No surprise there, though the Post is hardly a bastion of liberalism and pro-Democratic sentiment, regardless of what the finger-pointing self-victimizers of the right may have to say about it.
It’s actually not a bad endorsement — well, actually, it’s quite good — with most of it focusing on Obama’s many positive qualities and policy positions, including praising him on foreign policy, health care, education, and the economy. And this is especially nice:
Mr. Obama is a man of supple intelligence, with a nuanced grasp of complex issues and evident skill at conciliation and consensus-building. At home, we believe, he would respond to the economic cisis with a healthy respect for markets tempered by justified dismay over rising inequality and an understanding of the need for focused regulation. Abroad, the best evidence suggests that he would seek to maintain U.S. leadership and engagement, continue the fight against terrorists, and wage vigorous diplomacy on behalf of U.S. values and interests. Mr. Obama has the potential to become a great president. Given the enormous problems he would confront from his first day in office, and the damage wrought over the past eight years, we would settle for very good.

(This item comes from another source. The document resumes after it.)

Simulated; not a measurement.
{"formula": "K2Cu2NpS4", "space_group": "C2/m", "property": "magnetic ground state among collinear orders", "method": {"name": "r²SCAN", "program": "dft", "known_error": "On compounds of Ce, Yb and the actinides in our tests, it told rightly whether a magnet has a net moment or is an antiferromagnet in 29 of 41, and gave moments to 30 of 43 that have no magnetic order."}, "notes": ["The moments are spins alone, and a site's is that within a sphere whose radius is about 0.4 of its atom's shortest bond.", "A label such as S1 counts that element's sites, in the structure's order.", "The values with spin–orbit coupling rest on a further run, with no atom moved and the spins started along c. All the others leave it out. A small change in an actinide's spin doesn't show that the coupling matters little.", "A partly filled 5f shell has several states in r²SCAN, and a calculation can end in one that is up to 0.1 eV per atom above the lowest, with another gap and another ranking of the magnetic orders.", "The moments on neptunium are the spins alone, without the orbital moment, which opposes the spin and is usually as large or larger. The real moments on neptunium, and their order, may be quite different, or they may vanish.", "r²SCAN puts the filled 5f levels of neptunium too high and the empty ones too low, so the real gap may be much wider than r²SCAN's."], "caution": "Some of these results are doubtful; see the notes after them.", "structure": {"cell": {"a": 14.307, "b": 3.946, "c": 7.553, "beta": 109.97}, "sites": [["K", "4i", 0.1361, 0, 0.5631], ["Cu", "4i", 0.3186, 0, 0.0135], ["Np", "2a", 0, 0, 0], ["S", "4i", 0.1997, 0, 0.1716], ["S", "4i", 0.478, 0, 0.2329]], "relaxed_in": "r²SCAN", "starting_structure": "a calculated one from the Alexandria database"}, "values": {"magnetic_order": "ferromagnetic", "kind_of_order_is_decided_in_this_method": false, "net_moment_μB_per_formula_unit": 3.0, "magnetisation_T": 0.17, "site_moments_μB": {"Cu": -0.05, "Np": 3.0, "S1": -0.04, "S2": -0.04}, "with_spin_orbit": {"sizes_of_spin_moments_μB": {"Np": 2.83}, "net_spin_moment_μB_per_formula_unit": 2.87}, "without_it_on_the_same_k_points": {"sizes_of_spin_moments_μB": {"Np": 3.0}, "net_spin_moment_μB_per_formula_unit": 3.0}, "list_of_orders": [{"order": "spins opposed in none of the Np–Np pairs at 3.95 Å, none at 7.42 Å and half at 7.55 Å", "energy_meV_per_magnetic_atom": 0.0}, {"order": "spins opposed in none of the Np–Np pairs at 3.95 Å, none at 7.42 Å and all at 7.55 Å", "energy_meV_per_magnetic_atom": 0.0}, {"order": "parallel spins", "energy_meV_per_magnetic_atom": 0}, {"order": "spins opposed in none of the Np–Np pairs at 3.95 Å, all at 7.42 Å and all at 7.55 Å", "energy_meV_per_magnetic_atom": 0.7}, {"order": "spins opposed in all of the Np–Np pairs at 3.95 Å, half at 7.42 Å and all at 7.55 Å", "energy_meV_per_magnetic_atom": 3.4}]}, "ground_state": {"method": "r²SCAN", "program": "dft", "energy_above_hull_meV_per_atom": 0}, "notes_on_the_results": {"notes": ["By their coarse meshes of k-points, the list's energies can be several meV off.", "The magnetic order is undecided, since the lowest states are too close to rank with confidence. One of them has opposed spins and no net moment, and the values are for another.", "This is the lowest state found from nine collinear starts. The list's distances and energies, per Np, are from rougher runs with fewer k-points, on the structure relaxed from parallel spins. With the full k-points, and relaxed only where that promised a gain, the best other state lies within 0.1 meV per Np of it. In the rougher runs, an opposed order at +3.4 meV per Np has a gap in r²SCAN that is 0.19 eV wider than parallel spins'. The list leaves out further states, from +1.3 up."]}}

But, I have my problems with it, too. Here are the two big ones:
1) Like so many in the establishment media, the WaPo editors can’t quite get past their long history of sucking up to, and being charmed and deluded by, McCain:
It gives us no pleasure to oppose Mr. McCain. Over the years, he has been a force for principle and bipartisanship. He fought to recognize Vietnam, though some of his fellow ex-POWs vilified him for it. He stood up for humane immigration reform, though he knew Republican primary voters would punish him for it. He opposed torture and promoted campaign finance reform, a cause that Mr. Obama injured when he broke his promise to accept public financing in the general election campaign. Mr. McCain staked his career on finding a strategy for success in Iraq when just about everyone else in Washington was ready to give up. We think that he, too, might make a pretty good president.
Of course, he has only been bipartisan only on selected, self-serving issues; he has waffled back and forth on immigration (even openly disagreeing with himself); he may be against torture but his torture bill was weak (and ignored by Bush); he has supported Republican-friendly campaign finance reform while remaining in cahoots with certain key industries (gaming, alcohol, telecom) and their shady lobbyists; and his ongoing support for Bush’s disastrous war in Iraq has been shaped by his warped neocon worldview and grotesque stubbornness in the face of reality.

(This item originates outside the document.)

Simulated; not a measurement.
{"formula": "LaCoRuGe2", "space_group": "I-4m2", "property": "Bader charges", "method": {"name": "r²SCAN, with Bader's analysis of the density", "program": "our DFT code", "known_error": "In our tests on over 100 crystals, our DFT code's and VASP's mean charges of an element differed by 0.01 e in the median, and by about 0.3 e at most, in perchlorates, where our DFT code's match a calculation with all the electrons."}, "notes": ["A Bader charge is not an oxidation state: in a salt it's usually smaller, and in an alloy it also counts how the atoms share the space.", "Our own script averages the atoms' charges, and gives any maximum of the density on a bond between two like atoms of a non-metal or metalloid to those atoms.", "Electrons between the atoms, as in an electride, count as an atom's unless the density has a maximum there.", "The remaining notes are on the crystal's structure and ground state.", "r²SCAN puts the magnetic metals Cr, Fe and Co too low in energy beside many of their compounds, so one that has been made can seem unstable, most of all where that element is among its competing phases."], "structure": {"cell": {"a": 4.158, "c": 10.395}, "sites": [["La", "2a", 0, 0, 0], ["Co", "2c", 0, 0.5, 0.25], ["Ru", "2d", 0, 0.5, 0.75], ["Ge", "4e", 0, 0, 0.3646]], "relaxed_in": "r²SCAN", "starting_structure": "a calculated one, made by putting other elements into a structure from the Materials Project or the Crystallography Open Database and relaxing it with the learned potential PET-OMat"}, "values": {"mean_charges_e": {"La": 1.56, "Co": -0.2, "Ru": -0.64, "Ge": -0.36}, "mean_basin_volumes_Å3": {"La": 21.1, "Co": 14.0, "Ru": 18.8, "Ge": 18.0}}, "ground_state": {"method": "r²SCAN", "program": "our DFT code", "energy_above_hull_meV_per_atom": 27, "magnetic_order": "none"}, "run_times": {"this_property": ["Our DFT code, r²SCAN single point with Bader charges (5 atoms, 1,152 k-points): 26 s on 4 vCPUs (AMD EPYC)."]}}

And Obama made the right decision not to take public financing, given his extensive grassroots efforts and the distinct advantage the Republicans have with respect to national-party spending. Plus, the public financing system has been a matter of convenience and necessity for McCain, not a matter of principle.)
He would not make a “pretty good president” — not even close. It’s possible he would actually be worse than Bush: neoconservative on foreign policy, neoliberal on economic policy, social conservative and even theocratic on domestic policy, including abortion and judicial appointments.
2) The WaPo editors reiterate their continued support for the Iraq War: “Thanks to the surge that Mr. Obama opposed, it may be feasible to withdraw many troops during his first two years in office. But if it isn’t — and U.S. generals have warned that the hard-won gains of the past 18 months could be lost by a precipitous withdrawal — we can only hope and assume that Mr. Obama would recognize the strategic importance of success in Iraq and adjust his plans.”
It must be repeated: The surge has only partly contributed to the decline in violence in Iraq and has otherwise been a failure. Given that, how would withdrawal be “precipitous”? The Iraqis no longer want the U.S. there, and it’s not like the occupation, which is what it really is, has achieved much in the way of progress. And what is “success”? The editors don’t explain, perhaps because they don’t know what it is, perhaps because there are any number of definitions of it. Success in the war has always been a nebulous concept anyway, which is partly the reason the war has been such a mismanaged disaster.
Like so many who still support the war, the WaPo editors simply toss out the usual distortions and deceptions. Thankfully, Obama has other plans — which, even if adjusted to accommodate future conditions on the ground, wouldn’t simply be more of the same, or worse.